Albert Speer

Albert Speer was Reich Minister for Armaments and War Production from February 1942 to May 1945. He commanded the German wartime industrial economy, including its dependence on slave labour drawn from the concentration camps. He was tried at Nuremberg, found guilty on the slave labour count, and sentenced to twenty years’ imprisonment. He served the full sentence at Spandau Prison and was released in 1966. He spent the rest of his life cultivating the public position that he had been an apolitical technocrat who had not known about the killing programme. He died on 1 September 1981 in London, in a hotel room near the BBC studios where he had been giving an interview. The cultivated position has been progressively destroyed by historians since.

The slave labour

Speer’s ministry depended on slave labour drawn from the concentration camp system. By 1944 around 500,000 prisoners were working in factories under his ministerial authority. The major war production sites at IG Farben Buna-Werke at Auschwitz Monowitz, the underground V-2 production at Mittelbau-Dora, the aircraft factories of the Messerschmitt and Junkers operations, the ammunition production across the Reich, all used prisoner labour at substantial scale. Speer signed the contracts. He met regularly with the SS officials who supplied the prisoners. He visited the major sites.

The Mittelbau-Dora visit

Speer visited the Mittelbau-Dora underground rocket factory in Thuringia on 10 December 1943. The site held around 12,000 prisoners working in tunnels excavated into the Kohnstein mountain. The death rate was around 100 prisoners per day. The conditions were the worst in the camp system and would kill around 20,000 prisoners over the eighteen months of the operation. Speer toured the tunnels. He saw the prisoners. He met with the camp commandant. His own dictated post-visit memorandum, which survived, recorded that the conditions were what he called barbaric and that the prisoner labour was producing satisfactory output. The memorandum is one of the most cited pieces of documentary evidence against Speer’s post-war position that he had not known about the conditions in the slave labour camps. He had visited Mittelbau-Dora at its lethal worst, dictated a memo about the conditions, and continued to use the labour.

The Posen speech

Speer attended the Posen Conference of senior SS and Reich officials on 6 October 1943 at which Himmler delivered the second of his two major speeches openly describing the killing of European Jewry as Reich policy. The recordings of the Posen speeches survived. The transcripts include Himmler’s remarks on the Jewish question and the assembled audience’s applause. Speer was in the room. He claimed at his Nuremberg trial that he had left before the relevant section. The acoustical evidence on the surviving recording, analysed by historians since the 1990s, indicates that he was almost certainly still present. The Posen speech is the closest the documentary record comes to a moment in which Speer cannot plausibly have been unaware of what the regime was doing.

The Nuremberg defence

Speer was the youngest of the senior Nuremberg defendants and the most personally presentable. He chose, alone among the senior defendants, to acknowledge collective responsibility for the regime’s crimes while denying personal knowledge of the killing programme. The defence was a calculated public-relations strategy. It worked partially. He was found guilty on the war crimes and crimes against humanity counts on the basis of the slave labour record and acquitted on the conspiracy and crimes against peace counts. He received twenty years rather than the death sentence that almost all of the other senior defendants got. The judges later said in private that Speer’s composed manner and his apparent acknowledgement of guilt had affected the sentencing.

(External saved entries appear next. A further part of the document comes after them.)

When a Zn atom (bonded to 4 O; 3.39 Å from the defect) at an O vacancy holding one H (charge +1; as H on metal; the missing O was bonded to 3 In and 1 Zn; nearest metals In at 1.9 Å, In at 2.5 Å, Zn at 2.6 Å, In at 2.7 Å and In at 3.3 Å) in amorphous multicomponent oxide with In, Ga and Zn cations in a mole ratio of 2:1:1 is calculated with r2SCAN (remark: not checked against measurements; a learned potential made the glass; includes a lasting rearrangement of the glass; without the cell's charged background, about 0.2 eV higher per unit of positive charge; with the core hole its sign may differ), the Zn 1s BE shift (initial state only) vs. mean Zn BE of the defect-free film is -0.22 eV and the initial-state contribution to the Zn 1s binding energy shift, referenced to the same atom with no defect present is 0.16 eV.
We ran r2SCAN on a Zn atom (bonded to 4 O; 3.31 Å from the defect) at an O vacancy holding one H (charge +1; as H on metal; the missing O was bonded to 2 Ga and 2 Zn; nearest metals Ga at 1.9 Å, Zn at 2.1 Å, Zn at 2.5 Å, Ga at 3.0 Å and Zn at 3.1 Å) in amorphous In-Ga-Zn oxide (In:Ga:Zn = 1:3:6) (remark: not checked against measurements; a learned potential made the glass; without the cell's charged background, about 0.2 eV higher per unit of positive charge; with the core hole its sign may differ) and found that its Zn 1s BE shift (initial state only) vs. mean Zn BE of the defect-free film is -0.19 eV and its initial-state contribution to the Zn 1s binding energy shift, referenced to the same atom with no defect present is -0.16 eV.
When a Zn atom (bonded to 4 O; 3.77 Å from the defect) at an O vacancy (charge 0; the missing O was bonded to 2 In, 1 Ga and 1 Zn; nearest metals In at 1.9 Å, In at 2.2 Å, Ga at 2.4 Å, Zn at 3.0 Å and Zn at 3.4 Å) in amorphous multicomponent oxide with In, Ga and Zn cations in a mole ratio of 2:1:3 is calculated with r2SCAN (remark: not checked against measurements; a learned potential made the glass; includes a lasting rearrangement of the glass; with the core hole its sign may differ), the Zn 1s BE shift (initial state only) vs. mean Zn BE of the defect-free film is 0.38 eV and the initial-state contribution to the Zn 1s binding energy shift, referenced to the same atom with no defect present is 0.15 eV.
We ran r2SCAN on a Zn atom (bonded to 4 O; 2.45 Å from the defect) at interstitial H (charge +1; as a hydroxyl; nearest metals Zn at 2.4 Å, Zn at 2.5 Å, In at 2.6 Å, Ga at 2.6 Å and In at 2.7 Å) in amorphous multicomponent oxide with In, Ga and Zn cations in a mole ratio of 1:3:2 (remark: not checked against measurements; a learned potential made the glass; without the cell's charged background, about 0.2 eV higher per unit of positive charge; with the core hole its sign may differ) and found that its Zn 1s BE shift (initial state only) vs. mean Zn BE of the defect-free film is -0.39 eV and its initial-state contribution to the Zn 1s binding energy shift, referenced to the same atom with no defect present is 0.07 eV.
We ran r2SCAN on a Zn atom (bonded to 4 O; 3.98 Å from the defect) at an O vacancy holding one H (charge +1; as H on metal; the missing O was bonded to 2 In and 1 Zn; nearest metals In at 2.0 Å, Zn at 2.1 Å, In at 2.2 Å, In at 3.1 Å and Zn at 3.7 Å) in amorphous ternary oxide containing indium and zinc in a mole ratio of 1 to 1 (remark: not checked against measurements; a learned potential made the glass; without the cell's charged background, about 0.2 eV higher per unit of positive charge; with the core hole its sign may differ) and found that its Zn 1s BE shift (initial state only) vs. mean Zn BE of the defect-free film is 0.03 eV and its initial-state contribution to the Zn 1s binding energy shift, referenced to the same atom with no defect present is 0.04 eV.
When a Zn atom (bonded to 5 O; 3.71 Å from the defect) at an O vacancy holding two H (charge +2; as one H on metal and a hydroxyl; the missing O was bonded to 2 In and 2 Zn; nearest metals Zn at 1.9 Å, In at 2.0 Å, In at 2.3 Å, Zn at 3.0 Å and Zn at 3.5 Å) in amorphous ternary oxide containing indium and zinc in a mole ratio of 1 to 2 is calculated with r2SCAN (remark: not checked against measurements; a learned potential made the glass; without the cell's charged background, about 0.2 eV higher per unit of positive charge; with the core hole its sign may differ), the Zn 1s BE shift (initial state only) vs. mean Zn BE of the defect-free film is 0.02 eV and the initial-state contribution to the Zn 1s binding energy shift, referenced to the same atom with no defect present is 0.13 eV.
We ran r2SCAN on a Zn atom (bonded to 4 O; 3.00 Å from the defect) at an O vacancy holding one H (charge -1; as H on metal; the missing O was bonded to 2 In and 2 Zn; nearest metals In at 1.3 Å, In at 1.7 Å, In at 2.8 Å, Zn at 3.8 Å and Ga at 3.8 Å) in amorphous multicomponent oxide with In, Ga and Zn cations in a mole ratio of 3:1:2 (remark: not checked against measurements; a learned potential made the glass; metals trap two of the electrons, and in HSE06 such forms are almost never as stable as charge +1; without the cell's charged background, about 0.2 eV higher per unit of positive charge; with the core hole its sign may differ) and found that its Zn 1s BE shift (initial state only) vs. mean Zn BE of the defect-free film is -0.56 eV and its initial-state contribution to the Zn 1s binding energy shift, referenced to the same atom with no defect present is 0.07 eV.
We ran r2SCAN on a Zn atom (bonded to 5 O; to 4 O without the defect; 3.77 Å from the defect) at interstitial H (charge -1; as a hydroxyl; nearest metals Zn at 2.3 Å, In at 2.5 Å, Zn at 2.5 Å, In at 2.6 Å and Ga at 2.7 Å) in amorphous multicomponent oxide with In, Ga and Zn cations in a mole ratio of 2:1:2 (remark: not checked against measurements; a learned potential made the glass; it may ionize in a larger cell; metals trap two of the electrons, and in HSE06 such forms are almost never as stable as charge +1; includes a lasting rearrangement of the glass; without the cell's charged background, about 0.2 eV higher per unit of positive charge; with the core hole its sign may differ) and found that its Zn 1s BE shift (initial state only) vs. mean Zn BE of the defect-free film is -0.07 eV and its initial-state contribution to the Zn 1s binding energy shift, referenced to the same atom with no defect present is -0.18 eV.
We ran r2SCAN on a Zn atom (bonded to 5 O; 3.95 Å from the defect) at an O vacancy (charge 0; the missing O was bonded to 1 Ga and 3 Zn; nearest metals Zn at 1.5 Å, Ga at 1.7 Å, Zn at 1.8 Å, Zn at 2.5 Å and Ga at 3.3 Å) in amorphous ternary oxide containing gallium and zinc in a mole ratio of 1 to 1 (remark: not checked against measurements; a learned potential made the glass; with the core hole its sign may differ) and found that its Zn 1s BE shift (initial state only) vs. mean Zn BE of the defect-free film is -0.62 eV and its initial-state contribution to the Zn 1s binding energy shift, referenced to the same atom with no defect present is 0.00 eV.
When a Zn atom (bonded to 4 O; to 5 O without the defect; 2.66 Å from the defect) at an O vacancy (charge +2; the missing O was bonded to 2 In and 2 Zn; nearest metals Zn at 2.2 Å, Zn at 2.7 Å, In at 2.9 Å, Ga at 3.1 Å and Ga at 3.1 Å) in amorphous In-Ga-Zn oxide (In:Ga:Zn = 3:1:1) is calculated with r2SCAN (remark: not checked against measurements; a learned potential made the glass; without the cell's charged background, about 0.2 eV higher per unit of positive charge; with the core hole its sign may differ), the Zn 1s BE shift (initial state only) vs. mean Zn BE of the defect-free film is -0.10 eV and the initial-state contribution to the Zn 1s binding energy shift, referenced to the same atom with no defect present is 0.01 eV.
We ran r2SCAN on a Zn atom (bonded to 5 O; to 6 O without the defect; 2.55 Å from the defect) at an O vacancy holding one H (charge -1; as H on metal; the missing O was bonded to 4 In; nearest metals Ga at 1.7 Å, In at 1.7 Å, In at 1.8 Å, In at 3.2 Å and Zn at 3.6 Å) in amorphous In-Ga-Zn oxide (In:Ga:Zn = 4:1:1) (remark: not checked against measurements; a learned potential made the glass; it may ionize in a larger cell; metals trap two of the electrons, and in HSE06 such forms are almost never as stable as charge +1; without the cell's charged background, about 0.2 eV higher per unit of positive charge; with the core hole its sign may differ) and found that its Zn 1s BE shift (initial state only) vs. mean Zn BE of the defect-free film is -0.34 eV and its initial-state contribution to the Zn 1s binding energy shift, referenced to the same atom with no defect present is -0.06 eV.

The Spandau years and the post-war image

Speer served the full twenty-year sentence at Spandau Prison in West Berlin from 1947 to 1966. He used the time to write extensively, smuggling drafts out of prison through sympathetic guards. After his release in 1966 he published Inside the Third Reich (1969) and Spandau: The Secret Diaries (1976). The books became international bestsellers. They presented Speer as the apolitical technical professional who had been seduced by Hitler’s personal magnetism, had not known about the killing programme, and had attempted in the closing months of the war to thwart Hitler’s scorched-earth orders. The version was widely accepted in the 1970s. It made Speer the most respectable of the surviving senior Nazis and gave him a substantial post-war second career as a memoirist and television interviewee.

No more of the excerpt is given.